In acceptance testing, elaborate performance benchmarks are often constructed. These benchmarks are executed to determine the hardware configuration needed to meet capacity requirements for a new or revised system, based, for example, on the expected number of concurrent users of those new or enhanced program features. Experienced performance engineering specialists learn to use a variety of commercial tools to generate synthetic performance benchmarks and execute them, involving the definition of the test scenarios to execute, facilities for ramping up the number of simulated user interactions, etc.
In short, in order to ensure the quality of a new release of a software application, it is a common practice in performance engineering to develop and execute synthetic performance tests. The goal of this effort is to predict reliably the performance and scalability of that application prior to deploying it in production. To that end, many software development organizations expend considerable time and expense developing and executing performance tests to try to ascertain whether a new software release meets its quality objectives.
I am not, however, primarily concerned here with stress testing designed to aid in capacity planning, although scalability models should and often do play an important role in decisions about which test scenarios to automate and exercise. Instead, the focus here is on performance timing tests, which are designed to execute and measure scenarios to ensure their performance meets their response time objectives. Performance timing tests are also associated with regression testing, ensuring that subsequent changes to the application do not undermine the service levels obtained in a prior release.
The process of developing performance tests includes determining what specific aspects of an application to test. This is challenging for any complex application with a myriad of access paths and interaction scenarios. Here is where a scalability model is most helpful. Consider a database query and reporting scenario that returns a large number of results that must be sorted. Understanding that sorting is a numerical operation that is sensitive to the number of items in the result set suggest that timing tests be developed for the scenario that test the assumption that response time scales appropriately with the size of the result set the query returns. More generally, a scalability model explicitly identifies the major factors impacting application performance, and timing tests need to be formulated along the same dimensions as the model.

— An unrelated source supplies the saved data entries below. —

In -2.102 -8.672 16.773
In -6.509 -8.713 16.88
P -6.395 -13.611 17.498
P -2.128 -13.605 17.509
P 0.058 -9.913 17.518

One interstitial As atom (As29In35P7, charge +2, atomic moments summing to 0.5 μB), loosely relaxed in r2SCAN:
71
Lattice="-8.5797 -7.4302 0 2.1449 -11.1454 0 0 -2.4767 17.5215" pbc="T T T"
P -4.308 -14.862 0.012
P -6.437 -11.146 0.02
P -2.152 -11.127 0.015
P 2.131 -11.146 0.029
P -4.3 -7.43 0.021
P 0.002 -7.42 0.029
P -2.132 -3.727 0.031
In -6.455 -18.568 2.589
In -4.309 -14.853 2.582
In -6.447 -11.137 2.578
In -2.158 -11.136 2.585
In -4.31 -7.424 2.583
In -0.007 -7.418 2.585
In -2.156 -3.711 2.599
As -2.149 -8.663 3.446
As -6.441 -16.096 3.465
As -4.296 -12.38 3.453
As -0.009 -12.382 3.466
As -6.446 -8.667 3.458
As -4.301 -4.952 3.457
As 0.001 -4.95 3.461
In -6.45 -16.076 6.092
In -4.318 -12.375 6.08
In -0.029 -12.363 6.093
In -6.465 -8.65 6.081
In -2.148 -8.676 6.068
In 0.005 -4.953 6.085
In -4.334 -4.932 6.084
As -2.163 -6.187 6.915
As -4.308 -17.335 6.98
As -6.438 -13.612 7.004
As -2.161 -13.611 6.97
As -4.302 -9.891 6.957
As -0.003 -9.896 6.984
As -0.019 -2.48 6.966
In -2.027 -6.277 9.504
In -4.377 -17.351 9.598
In -6.417 -13.613 9.63
In -2.17 -13.577 9.583
In -4.258 -10.036 9.557
In -0.008 -9.9 9.604
In 0.142 -2.427 9.562
As -4.335 -7.49 10.547
As -2.108 -3.667 10.527
As -6.481 -18.588 10.561
As -4.275 -14.88 10.556
As -6.408 -11.138 10.572
As -2.114 -11.142 10.558
As 0.045 -7.443 10.559
As -3.809 -5.212 11.607
In -6.461 -18.529 13.196
In -4.362 -14.825 13.224
In -6.437 -11.139 13.218
In -2.188 -11.149 13.193
In -0.045 -7.421 13.193
In 0.126 -14.745 13.34
In -4.331 -7.594 13.332
As -6.472 -16.082 14.104
As -2.16 -16.091 14.149
As -4.298 -12.37 14.119
As -0.014 -12.297 14.141
As -6.528 -8.692 14.145
As -2.123 -8.701 14.135
As 0.037 -4.98 14.131
In -6.456 -16.083 16.753
In -4.314 -12.375 16.769
In -0.005 -12.362 16.793
In -6.457 -8.674 16.794
In -2.157 -8.678 16.788
In -0.002 -4.944 16.786
In -2.144 -16.096 16.909

One interstitial In atom (As28In36P7, charge +3), relaxed in r2SCAN:
71
Lattice="-8.5797 -7.4302 0 2.1449 -11.1454 0 0 -2.4767 17.5215" pbc="T T T"
P -4.3 -14.869 0.022
P -6.432 -11.147 0.028
P -2.14 -11.131 0.013
P -8.576 -7.434 0.027
P -4.285 -7.433 0.034
P 0.007 -7.436 0.03
P -2.132 -3.728 0.019
In -6.44 -18.571 2.585
In -4.296 -14.854 2.595
In -6.437 -11.137 2.584
In -2.146 -11.135 2.585
In -4.297 -7.428 2.595
In -0.002 -7.431 2.585
In -2.145 -3.715 2.591
As -4.283 -12.378 3.449
As 0.005 -12.386 3.448
As 0.011 -4.958 3.446
As -6.43 -16.102 3.455
As -6.435 -8.671 3.456
As -2.14 -8.669 3.454
As -4.286 -4.953 3.456
In -6.445 -16.105 6.073
In -4.29 -12.361 6.069
In -0.009 -12.367 6.066
In -6.461 -8.676 6.073
In -2.134 -8.675 6.072
In 0.015 -4.967 6.062
In -4.292 -4.948 6.077
As -4.285 -17.346 6.942
As -2.141 -13.618 6.945
As -2.133 -6.197 6.934
As -6.408 -13.63 6.961
As -4.29 -9.89 6.967
As 0.008 -9.911 6.977
As -0.016 -2.497 6.961
In -4.41 -17.394 9.531
In -2.152 -13.483 9.537
In -2.024 -6.269 9.523
In -6.56 -13.543 9.554
In -4.302 -10.055 9.558
In 0.002 -9.908 9.585
In 0.111 -2.404 9.552
As -4.315 -14.84 10.542
As -6.478 -18.592 10.587
As -6.442 -11.149 10.598
As -2.124 -11.091 10.586
As -4.274 -7.457 10.552
As 0.049 -7.475 10.579
As -2.118 -3.721 10.552
In -2.146 -16.105 11.465
In -6.437 -18.569 13.229
In -2.151 -11.149 13.226
In -0.008 -7.429 13.218
In -4.432 -14.78 13.313
In -6.449 -11.145 13.252
In -4.29 -7.589 13.324
In -2.017 -3.644 13.324
As -6.474 -16.125 14.144
As -2.142 -16.107 14.124
As -4.284 -12.337 14.145
As 0.004 -12.34 14.14
As -6.479 -8.694 14.148
As -2.092 -8.701 14.145
As 0.043 -4.994 14.149
In -6.452 -16.086 16.799
In -4.308 -12.377 16.8
In 0.013 -12.376 16.793
In -6.435 -8.682 16.804
In -2.147 -8.685 16.8
In 0.004 -4.945 16.804
In -2.152 -16.095 16.945

One interstitial In atom (As28In36P7, charge +1), relaxed in r2SCAN:
71
Lattice="-8.5797 -7.4302 0 2.1449 -11.1454 0 0 -2.4767 17.5215" pbc="T T T"
P -6.43 -11.151 0.016
P -2.148 -11.156 0.021
P -8.574 -7.431 0.017
P 0 -7.436 0.017
In -4.34 -14.829 2.531
In -4.294 -7.485 2.521
In -2.099 -3.678 2.53
In -6.434 -18.563 2.573
In -6.44 -11.14 2.573
In -2.148 -11.149 2.575
In -0.007 -7.424 2.572
As -4.284 -4.955 3.243
As -6.433 -16.095 3.473
As -4.286 -12.382 3.465
As 0.011 -12.379 3.469
As -6.434 -8.669 3.464
As -2.139 -8.674 3.46
As 0.006 -4.956 3.468
In -4.285 -4.948 5.814
In -6.44 -16.086 6.11
In -4.291 -12.37 6.095
In -0.005 -12.379 6.101
In -6.439 -8.673 6.097
In -2.149 -8.666 6.091
In 0.012 -4.942 6.102
As -4.285 -17.346 7.013
As -6.42 -13.615 7.005
As -2.14 -13.615 7.014
As -4.282 -9.903 6.999
As 0 -9.909 7
As -2.13 -6.198 7.006
As 0.004 -2.475 7.003
In -4.289 -4.974 8.755
In -6.337 -13.564 9.634
In -4.352 -9.85 9.624
In -0.009 -9.894 9.621
In -0.022 -2.563 9.632
In -4.565 -17.489 9.759
In -2.115 -13.363 9.759
In -1.901 -6.379 9.758
As -4.256 -14.881 10.561
As -6.423 -11.124 10.566
As -2.172 -10.95 10.643
As 0.244 -7.495 10.643
As -4.309 -7.407 10.563
As -2.144 -3.785 10.574
As -6.631 -18.718 10.655
In -4.295 -14.852 13.212
In 0.001 -14.868 13.225
In -6.435 -11.133 13.21
In -4.302 -7.418 13.221
In -6.471 -18.589 13.295
In -2.151 -11.11 13.287
In 0.028 -7.43 13.28
As -6.41 -16.111 14.125
As -2.143 -16.096 14.103
As -4.29 -12.385 14.094
As -0.024 -12.405 14.138
As -6.433 -8.671 14.101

After deciding what application-oriented scenarios need testing, the next step is to formulate a response time objective or goal for these scenarios. The scalability model is also very useful in this context because the response time goals need to be realistic in light of the processing resources required to execute the scenario. Finally, the performance test itself needs to be developed – in effect a timing test for the scenario – instrumented, and executed. For example, executing a series of timing tests that show response times for the database query and reporting scenario increasing exponentially with the size of the query result set raises an alarm. The application as delivered is not performing as expected. Maybe the sorting utility that was implemented needs re-visiting.
Frequently, empirical measurements from timing tests executed with the current system establish a baseline set of expectations for the level of performance customers will tolerate in the new release. In the absence of any other predictive criteria, current performance levels establish a baseline of expectations that a new release must meet. It is also important to verify that new features and functions in a future release do not inadvertently undermine the performance levels that customers are accustomed to experiencing in the current release. Identical timing tests run against the old and the new system can verify that subsequent changes or additions have not produced significant performance regressions in legacy features.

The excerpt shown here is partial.